Last updated: `r Sys.Date()`

| CI | Development | CRAN | License |
|----|-------------|------|---------|
| [![R-CMD-check](https://github.com/r-spatialecology/shar/actions/workflows/R-CMD-check.yaml/badge.svg)](https://github.com/r-spatialecology/shar/actions/workflows/R-CMD-check.yaml) | [![Project Status](https://www.repostatus.org/badges/latest/active.svg)](https://www.repostatus.org/#active) | [![CRAN status](https://www.r-pkg.org/badges/version/shar)](https://cran.r-project.org/package=shar) |[![JOSS](https://joss.theoj.org/papers/1b786c028a5425858cb0e5428bd9173b/status.svg)](https://joss.theoj.org/papers/1b786c028a5425858cb0e5428bd9173b) |
| [![codecov](https://codecov.io/gh/r-spatialecology/shar/branch/main/graph/badge.svg?token=XMo844ABs4)](https://codecov.io/gh/r-spatialecology/shar) | [![Lifecycle](https://img.shields.io/badge/lifecycle-stable-brightgreen.svg)](https://www.tidyverse.org/lifecycle/#stable) | [![CRAN logs](http://cranlogs.r-pkg.org/badges/grand-total/shar)](http://cran.rstudio.com/web/packages/shar/index.html) | [![License](https://img.shields.io/badge/License-GPLv3-blue.svg)](https://www.gnu.org/licenses/gpl-3.0) |

<!-- badges: end -->

**S**pecies-**h**abitat **a**ssociations in **R** is a `R` package to analyze species-habitat associations.
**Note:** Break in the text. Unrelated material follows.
"+1": {"nearest_atoms_Å": {"Al": [2.57, 2.57], "Ga": [2.58, 2.6], "As": [2.75, 2.76, 2.76, 2.77, 2.89, 2.94]}, "largest_move_of_a_host_atom_Å": 0.17, "the_cell's_moment_μB": 1, "moment_on_the_guest_μB": 0.83, "highest_filled_orbital": {"eV": -0.01, "percent_on_the_guest": 26}, "lowest_empty_orbital": {"eV": 1.73, "percent_on_the_guest": 41}}, "0": {"nearest_atoms_Å": {"Al": [2.53, 2.53], "Ga": [2.54, 2.54], "As": [2.84, 2.85, 2.85, 2.86, 2.86, 2.88]}, "largest_move_of_a_host_atom_Å": 0.09, "the_cell's_moment_μB": 2, "moment_on_the_guest_μB": 1.56, "highest_filled_orbital": {"eV": 0.35, "percent_on_the_guest": 28}, "lowest_empty_orbital": {"eV": 2.51, "percent_on_the_guest": 6}}}}}, "structure": {"host": {"relaxed_in": "r²SCAN", "relaxed_by": "our DFT code", "cell": {"a": 4.014, "c": 5.669}, "sites": [["Ga", "1a", 0, 0, 0], ["Al", "1c", 0.5, 0.5, 0.5], ["As", "2g", 0, 0.5, 0.2507]], "starting_structure": "an ordered model of a disordered alloy, made by putting other elements into a structure from the Materials Project or the Crystallography Open Database and relaxing it with the learned potential PET-OMat"}, "defect_in_r²SCAN": {"supercell_vectors_Å": [[-4.014, -8.028, -5.669], [4.014, -8.028, 5.669], [-8.028, 4.014, 5.669]], "the_16_nearest_atoms_from_the_guest_by_charge_Å": {"+2": [["Al", 0.01, -2.1, 1.52], ["Al", 0.05, 2.12, 1.5], ["Ga", -2.13, -0.01, -1.51], ["Ga", 2.14, -0.02, -1.54], ["As", -1.93, 1.98, 0.02], ["As", 0.01, 0.02, 2.78], ["As", 1.96, -1.98, 0.0], ["As", -1.98, -1.96, 0.04], ["As", 2.0, 1.96, -0.02], ["As", -0.02, -0.01, -2.82], ["Al", -3.99, 1.95, 1.42], ["Ga", -1.97, -4.0, -1.41], ["Ga", -1.95, 4.01, -1.44], ["Al", 4.01, -1.98, 1.4], ["Ga", 2.06, 0.0, 4.22], ["Al", 4.03, 1.96, 1.43]], "+1": [["Ga", -2.05, -0.01, -1.53], ["Al", 0.04, 2.05, 1.54], ["Al", 0.01, -2.05, 1.56], ["Ga", 2.07, -0.01, -1.55], ["As", -1.93, 1.98, 0.03], ["As", 1.94, -1.98, 0.01], ["As", -1.97, -1.96, 0.05], ["As", 1.98, 1.97, -0.01], ["As", 0.01, 0.01, 2.9], ["As", 0.0, 0.0, -2.94], ["Ga", -1.96, -3.99, -1.39], ["Al", -3.98, 1.96, 1.43], ["Al", 3.98, -1.96, 1.43], ["Ga", -1.95, 4.0, -1.4], ["Ga", 1.95, -4.01, -1.43], ["Al", 4.0, 1.97, 1.43]], "0": [["Ga", -2.07, 0.0, -1.45], ["Al", 0.01, -2.06, 1.47], ["Al", 0.01, 2.06, 1.47], ["Ga", 2.07, -0.01, -1.46], ["As", 0.02, 0.01, 2.85], ["As", -2.01, -2.02, 0.04], ["As", -2.01, 2.03, 0.03], ["As", 2.02, 2.02, 0.02], ["As", 2.02, -2.04, 0.02], ["As", -0.01, 0.0, -2.88], ["Ga", -1.99, -4.01, -1.39], ["Ga", 2.0, 4.01, -1.42], ["Ga", -1.99, 4.02, -1.4], ["Al", 0.0, 2.01, -4.25], ["Al", -4.01, 1.99, 1.44], ["Al", 0.0, -2.03, -4.25]], "-2": [["Ga", -1.06, -2.08, 0.66], ["Al", -1.94, 0.01, -1.46], ["Ga", -1.08, 2.13, 0.63], ["As", -1.11, 0.07, 2.22], ["As", 1.16, -2.01, -0.96], ["As", 1.1, 2.1, -0.93], ["Al", 1.03, 0.05, -2.34], ["As", 2.96, 0.05, 2.0], ["Al", 0.96, 0.05, 3.46], ["Ga", 3.03, -1.98, 0.6], ["Ga", 3.02, 2.06, 0.55], ["As", -3.05, -2.07, -0.79], ["As", -3.07, 2.1, -0.81], ["As", -0.98, 0.02, -3.73], ["As", -1.0, -4.03, 2.05], ["Al", -3.12, 0.04, 3.46]]}}}, "notes": {"on all the methods": ["Charges from +4 to −2 were calculated, in a supercell of 48 atoms whose images lie 10.6 Å apart. There, at one mean-value k-point, away from Γ, VASP relaxed 106 defect structures with PBEsol, and then, with r²SCAN, the best at each charge that the defect held. A relaxation stops, often at its first step in the second functional, once it is predicted to gain under 4 meV more in the first or 8 meV in the second, and that gain is counted. One that runs out of steps may have up to 50 meV left. The size correction (after Kumagai and Oba) uses a static permittivity of 11.8. Of the structures in PBEsol, 52 began from random places, at charges of +2, +1, 0, −1 and −2. Where PBEsol left other forms near the best there, the lowest few were relaxed in r²SCAN too. That stage, with its finds carried to nearby charges, lowered the first supercell's own state by 0.10 eV at −1 and 0.30 eV at −2.", "Each charge's spin was chosen at a k-point that splits degenerate levels, and in PBEsol unless another came close there, so a higher one may be the true one.", "Only its likeliest places and some random ones were calculated, so a lower one may have been missed.", "Only the nearest neighbours are listed, so longer bonds may be left out.", "Every value leaves out spin–orbit coupling, which in r²SCAN narrows the host's gap by 0.10 eV (7%).", "The host was relaxed with its symmetry kept. On a coarser k-mesh that both codes took, VASP's gap with the supercell's PAW files differs from our DFT code's in HSE06 by −0.003 eV (−0.2%), and in DD-RSH-CAM by −0.003 eV (−0.2%).", "DD-RSH-CAM's share of exact exchange comes from the electronic permittivity in r²SCAN, and wasn't made self-consistent. Fitted to the screening in the random-phase approximation on r²SCAN's bands, its inverse range is 1.20 Å⁻¹.", "The search can still miss a lower structure. In 91 settled defects of a random sample, twelve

Therefore, information about the location of the species is needed (as a point pattern) and about the environmental conditions (as a raster map). In order to analyse the data for significant habitat associations either the location data or the environmental data is randomized n-times. Then, counts within the habitats are compared between the randomized data and the observed data. Positive or negative associations are present if the observed counts is higher or lower than the randomized counts (using quantile thresholds). Methods are described in Plotkin et al. (2000), Harms et al. (2001) and Wiegand & Moloney (2014). **shar** is mainly based on the [`spatstat`](http://spatstat.org) (Baddeley et al. 2015) and [`terra`](https://rspatial.org/terra/) (Hijmans 2022) package.

#### Citation

The **shar** package is part of our academic work. To cite the package or acknowledge its use in publications, please cite the following paper.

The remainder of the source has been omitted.